This was a read a few months ago, and I like to think that I'm not afraid of a challenging tome, but this was a tough one. Largely because it's really just fragments collected posthumously. However, there were some amazing pearls, picked up every once in a while. Someone once described New Mexico as a desert with a hidden diamond ever so often, and that's about how I feel about Pensees. I hope you consider it a favor that I'm posting here the 'best parts':
“We know that we do not dream, and, however impossible it is for us to prove it by reason, this inability demonstrates only the weakness of our reason, but not, as they affirm, the uncertainty of all our knowledge.”
“Without this divine knowledge what could men do but either become elated by the inner feeling of their past greatness which still remains to them, or become despondent at the sight of their present weakness? For, not seeing the whole truth, they could not attain to perfect virtue… The Christian religion alone has been able to cure these two vices… For it teaches the righteous that it raises them even to a participation in divinity itself; that in this lofty state they still carry the source of all corruption, which renders them during all their life subject to error, misery, death, and sin; and it proclaims to the most ungodly that they are capable of the grace of their Redeemer. So making those tremble whom it justifies, and consoling those whom it condemns… Who, then can refuse to believe and adore this heavenly light? For is it not clearer than day that we perceive within ourselves ineffaceable marks of excellence? And is it not equally true that we experience every hour the results of our deplorable condition?”
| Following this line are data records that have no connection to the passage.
crystal & symmetry & system & functional & remark & result & experiment \\
\hline
2H-CuGaO$_{2}$ (10$\bar{1}$0) & - & 12.7 Å film & r2SCAN+D3(BJ)-ATM & - & ionisation energy 5.02 eV & - \\
body-centered cubic Ta & - & - & PBE & - & average volume per atom 18.3 Å³/atom & volume = 18.01 Å³/atom (diffraction) \\
tetragonal WO$_{3}$ & P4/nmm & neutral O vacancy defect (next to 1 W), 32-atom cell, O-rich & PBEsol & - & defect formation enthalpy ΔH$_{f}$ 3.87 eV & - \\
Co3Ag & Pmmn & (100) surface, 8.2 Å film & PBE & - & magnetic moment per atom 1.31 μB per atom & - \\
monoclinic SnPb$_{3}$Se$_{2}$Te$_{2}$ (100) & C2/m & 21.6 Å film & PBE & doubtful: it includes the strain energy of another functional's geometry & surface formation energy 0.27 J/m2 & - \\
monoclinic ordered PbTe$_{0.5}$Se$_{0.5}$ & Cm & - & r²SCAN & - & theoretical E$_{gap}$ 0.61 eV & PbTe0.5Se0.5 (alloy, Fm-3m): band gap = 0.3 eV (300 K, optical gap) \\
matlockite-type PbFBr & - & - & rev-vdW-DF2 & - & lattice constant a 4.188 angstrom; unit-cell edge length c 7.621 angstrom; theoretical density 7.603 g/cm3; average nearest-neighbor distance 2.773 angstrom; average spacing between adjacent layers 7.621 angstrom & a = 4.188, c = 7.605 Å (tetragonal) \\
ordered Ga$_{0.2}$Al$_{0.8}$ & - & film, in (001) orientation,, about 12 Å thick ({311} on the underlying cubic axes), with Zn for the outermost Al & PBE & doubtful & electronic density of states near the Fermi level (within about 0.2 eV) 0.455 states/eV per atom & - \\
cubic La$_{3}$Ga intermetallic & Pm$\bar{3}$m & (111) surface, 14.3 Å film & PW91 & - & electronic density of states near the Fermi level (within about 0.2 eV) 1.303 states/eV per atom & - \\
Ti2Si3Ge & C2 & (100) surface, 6.4 Å film & PBE & - & electronic density of states near the Fermi level (within about 0.2 eV) 0.658 states/eV per atom & - \\
cubic Ni$_{3}$Si (nickel silicide) & Pm$\bar{3}$m & (111) surface, 10.0 Å film & PET-OMat-S (machine-learned potential) & - & surface formation energy 1.87 J/m2 & - \\
monoclinic Sn$_{2}$GeS$_{2}$Se$_{4}$ & Cm & ultrathin sheet, 1 layer & PBE+D3(BJ) & doubtful & conduction band minimum below the vacuum level 5.34 eV & - \\
wurtzite ZnS & P63mc & Br substituting for S, 1 in 18 & r²SCAN & - & energy of substitution 2.51 eV & - \\
sudburyite (PdSb) & - & (11$\bar{2}$0) surface, 4.1 Å film & LDA & - & vacuum work function 4.37 eV & - \\
Li4PCl & R-3m & (11-20) surface, 10.5 Å film & PBEsol & - & surface formation energy 0.42 J/m2 & - \\
rhombohedral ordered InTe$_{0.5}$Se$_{0.5}$ & R3m & ultrathin sheet, 2 layers & PBE+D3(BJ) & - & average nearest-neighbor distance 2.747 angstrom; thickness d from the bottommost to the topmost atom 13.99 angstrom; average spacing between adjacent layers 8.519 angstrom & - \\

First-principles data

Sc at the Σ5 (210)[001] symmetric tilt grain boundary in fcc Cu (substituting for Cu 1.1 Å from the boundary plane, one solute atom per 0.86 nm²) was studied in r²SCAN (remark: this method missed its lab check), where its energy change on moving the solute from a substitutional site in bulk Cu to the segregation site equals -0.18 eV.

Simulation summary

With r²SCAN + SOC, we obtain for electrons in chalcopyrite ZnGeSb2 (space group I-42d, #122) (remark: The undoped crystal's own electrons and holes change the coefficient by 10 μV/K or more up to 10¹⁸ per cm³ at 300 K, up to 10¹⁹ at 600 K and up to 10²⁰ at 900 K, and the second set's often at heavier doping and lower temperature too. Those values hang on the gap, and on giving electrons and holes the same relaxation time. r2SCAN usually makes a gap too narrow. HSE06 gives these bands a gap of 0.47 eV) a thermopower S with 1e+18 carriers/cm³ at 300 K of -244 μV K⁻¹, a thermopower S with 1e+19 carriers/cm³ at 300 K of -188 μV K⁻¹, a thermopower S with 1e+20 carriers/cm³ at 300 K of -89 μV K⁻¹ and a thermopower S with 1e+21 carriers/cm³ at 300 K of -33 μV K⁻¹. Calculations on holes in CaMgSi2O6 (space group C2/c, #15) with HSE06 + SOC (remark: The holes are so heavy that they may hop rather than move in bands, which the calculation assumes) yield a thermopower S with 1e+18 carriers/cm³ at 300 K of 762 μV K⁻¹, a thermopower S with 1e+19 carriers/cm³ at 300 K of 564 μV K⁻¹, a thermopower S with 1e+20 carriers/cm³ at 300 K of 367 μV K⁻¹ and a thermopower S with 1e+21 carriers/cm³ at 300 K of 178 μV K⁻¹. Calculations on electrons in Sr2ScAlO5 (space group Ima2) with HSE06 + SOC yield a thermopower S with 1e+18 carriers/cm³ at 300 K of -407 μV K⁻¹, a thermopower S with 1e+19 carriers/cm³ at 300 K of -216 μV K⁻¹ and a thermopower S with 1e+20 carriers/cm³ at 300 K of -72 μV K⁻¹. With HSE06 + SOC, we obtain for electrons in wurtzite ZnS (space group P6_3mc, #186) a thermopower S with 1e+20 carriers/cm³ at 300 K of -31 μV K⁻¹. Calculations on holes in InGeO3 (space group P-31m, #162) with HSE06 + SOC yield a thermopower S with 1e+18 carriers/cm³ at 300 K of 560 μV K⁻¹, a thermopower S with 1e+19 carriers/cm³ at 300 K of 364 μV K⁻¹, a thermopower S with 1e+20 carriers/cm³ at 300 K of 180 μV K⁻¹ and a thermopower S with 1e+21 carriers/cm³ at 300 K of 68 μV K⁻¹. With HSE06 + SOC, we obtain for electrons in TlYS2 (space group R-3m, #166) a thermopower S with 1e+18 carriers/cm³ at 300 K of -590 μV K⁻¹, a thermopower S with 1e+19 carriers/cm³ at 300 K of -392 μV K⁻¹, a thermopower S with 1e+20 carriers/cm³ at 300 K of -201 μV K⁻¹ and a thermopower S with 1e+21 carriers/cm³ at 300 K of -58 μV K⁻¹. With r²SCAN + SOC, we obtain for electrons in wolframite-type GaTaO4 (space group P2/c, #13) a thermopower S with 1e+18 carriers/cm³ at 300 K of -568 μV K⁻¹, a thermopower S with 1e+19 carriers/cm³ at 300 K of -372 μV K⁻¹, a thermopower S with 1e+20 carriers/cm³ at 300 K of -189 μV K⁻¹ and a thermopower S with 1e+21 carriers/cm³ at 300 K of -86 μV K⁻¹. With r²SCAN + SOC, we obtain for electrons in ZnAs2 (space group P2_1/c, #14) (remark: The undoped crystal's own electrons and holes change the coefficient by 10 μV/K or more up to 10¹⁸ per cm³ at 600 K and up to 10¹⁹ at 900 K, and the second set's often at heavier doping and lower temperature too. Those values hang on the gap, and on giving electrons and holes the same relaxation time. r2SCAN usually makes a gap too narrow. HSE06 gives these bands a gap of 0.91 eV) a thermopower S with 1e+18 carriers/cm³ at 300 K of -270 μV K⁻¹, a thermopower S with 1e+19 carriers/cm³ at 300 K of -111 μV K⁻¹, a thermopower S with 1e+20 carriers/cm³ at 300 K of -78 μV K⁻¹ and a thermopower S with 1e+21 carriers/cm³ at 300 K of -32 μV K⁻¹.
[DFT-LDA] ordered W0.5Mo0.5S0.5Se1.5 [P3m1, trigonal], +1% biaxial strain in the (0001) plane: calculated E_g = 0.65 eV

First-principles data

derived from HSE06, and from the study of self-trapping (r²SCAN, with the carrier's self-interaction removed), with any spin-orbit correction predicts that Sr2CuO2Cl (R-3m) has a calculated Eg (incl. any SOC shift) − STH level depth of 3.02 eV. DFT (r2SCAN) gives S4 Se1 Zn5 (I-4m2) a density ρ of 4.40 g cm⁻³, a decomposition energy ΔEd (compound minus competing phases) of 6 meV per atom and an atomization energy per atom of 3.12 eV per atom. DFT (r2SCAN) gives AgIn2SbTe2 (I-4m2) a modulus of elasticity in shear of 16 GPa and a Young's modulus of 43 GPa. r²SCAN, harmonic gives O6 Sn1 Ti2 (P4_2/mnm) a min. optical phonon freq. at Γ (DFT-r2SCAN, neg. if imag.) of -63 cm⁻¹, a highest zone-centre mode frequency from r²SCAN, neglecting LO–TO splitting of 793 cm⁻¹, a lowest cell-doubling phonon frequency (r2SCAN, negative if imaginary) of -67 cm⁻¹, a largest imaginary phonon frequency (r2SCAN, given as negative, 0 if none) of -67 cm⁻¹ and a maximum phonon energy ħω_max (r²SCAN) of 798 cm⁻¹. r²SCAN+rVV10 predicts that the As1 Cs2 Te3 (11-1) surface (P2_1/c) has a surface formation energy of 0.22 J m⁻². hybrid DFT (HSE06) gives K2 Sn1 Te5 (I4/mcm) a calculated band gap Eg of 1.03 eV. DFT (r2SCAN) predicts that ruthenium tetraboride (Pmmn) has a total magnetic moment per atom of 0.00 μ_B/atom. r²SCAN+rVV10 predicts that ThSc3Sb4 (Cmmm) has an average volume per atom of 27.1 A^3/atom. DFT (r2SCAN) gives Ni3Ga (Pm-3m) a modulus of elasticity in shear of 91 GPa and a Young's modulus of 237 GPa. DFT (r2SCAN) predicts that Ge1 N2 Y3 (P6_3/mmc) has an average volume per atom of 17.6 A^3/atom. r²SCAN+rVV10 gives the (10-11) surface of NdAg3Te3 (R-3) a surface formation energy of 0.47 J m⁻². DFT (r2SCAN) gives erbium phosphate (I4_1/amd) a density ρ of 6.25 g cm⁻³ and a decomposition energy ΔEd (compound minus competing phases) of -177 meV per atom.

“The prophecies, the very miracles and proofs of our religion, are not of such a nature that they can be said to be absolutely convincing. But they are also of such a kind that it cannot be said that it is unreasonable to believe them. Thus there is both evidence and obscurity to enlighten some and confuse others. But the evidence is such that it surpasses, or at least equals, the evidence to the contrary, so that it is not reason which can determine men not to follow it, and thus it can only be lust or malice of heart. And by this means there is sufficient evidence to condemn, and insufficient to convince; so that it appears in those who follow it that it is grace, and not reason, which makes them follow it; and in those who shun it, that it is lust, not reason, which makes them shun it.”